Philips is at the cutting edge of futuristic and sustainable design for the home. Its Microbial Home system, winner of the 2011 red dot luminary design award, uses common household waste in ways you may have never thought possible.
The Philips Microbial Home system is sort of an in-home ecosystem where, as Philips puts it, “each function’s output is another’s input.” In other words, waste gets reused or recycled instead of tossing it in the trash bin.
Bio-digester Island Hub
At the heart of the Microbial Home system is the Bio-digester Island. This isn’t your average kitchen island. Yeah, it includes a cutting and cooking surface, but that’s where the similarities end. The Bio-digester hub is constructed from cast iron, copper, glass and bamboo.
It features a food scrap grinder and a methane digester. The methane digester captures methane gas emitted from the food scraps, as well as from human waste extracted from the Microbial Home system’s specialized toilet system. The methane gas is then used to fuel the cooking range and gas lighting. The remaining dry sludge left over from the food scraps is removed and composted.
Paternoster Plastic Waste Up-cycler
What looks like some sort of windup radio or something is actually far more technologically advanced. The Paternoster Plastic Waste Up-cycler breaks down plastic bottles within weeks rather than decades, as is the case in nature.
Amazingly, the plastic decomposes with the help of a special fungus that actually turns the plastic into edible mushrooms!

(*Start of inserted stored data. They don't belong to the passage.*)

crystal; symmetry; system; theory; remark; substitution energy [eV]
sinoite (Si2N2O); -; arsenic replacing oxygen, 1 in 6; LDA; doubtful: it includes the strain energy of another functional's geometry; 7.1
rhombohedral cobalt copper silicide (CoCuSi4); R-3m; arsenic replacing silicon (10-fold site), under +4.5% of biaxial strain in the (0001) plane ({111} on the underlying cubic axes), 1 in 16; PBEsol; -; 0.5
monoclinic WGeSi; C2/m; antimony replacing germanium, 1 in 12; PBEsol; -; 1.5
trigonal Co-Cu-Ga compound CoCuGa3; P3m1; iridium replacing cobalt, 1 in 6; PBEsol; doubtful: it includes the strain energy of another functional's geometry; -0.2
Ga4TeSe3; P3m1; Al substituting for Ga (site 2 of 4), 1 in 16; LDA; doubtful: it includes the strain energy of another functional's geometry; -0.1
trigonal magnesium zinc oxide (MgZnO2); P3m1; antimony replacing magnesium (site 1 of 2), 1 in 8; PBE+D3; doubtful: it includes the strain energy of another functional's geometry; 5.4
FeSi-type RuSi; P213; As substituting for Si, 1 in 16; PET-OMAD-S (machine-learned potential); -; 1.1
CdZnSSe; R3m; I substituting for Se, 1 in 7; PET-OMAD-S+D3(BJ) (machine-learned potential); -; 0.5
{"compound": "orthorhombic Mg1 O5 Zn4 (1 5 0) surface", "space_group": "Pna2_1", "method": "r2SCAN meta-GGA", "surface energy per unit area [J/m²]": 1.2}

The theory is that a mycelium, the vegetative part of fungus, attaches to the plastic and breaks it down into small pieces. The mixture continues to cultivate to form mushrooms.
The copper and plywood Paternoster works by inserting plastic, turning the hand-cranked conveyer system, introducing mycelium/fungi, exposing the mixture to light/oxygen, and allowing the decomposition process to do its thing over a period of several weeks -- Pretty cool if you ask me!
These sustainable home concept designs are, at the moment, just that—concepts. So, it’s doubtful you’ll find either of these contraptions at your local Wal-Mart or Home Depot anytime soon. However, Philips is helping spread awareness of the possibilities out there in terms of sustainable design. These eco-friendly kitchen appliances may seem pretty far-fetched right now, but who knows, they could end up being staples in the kitchen 20 to 30 years from now.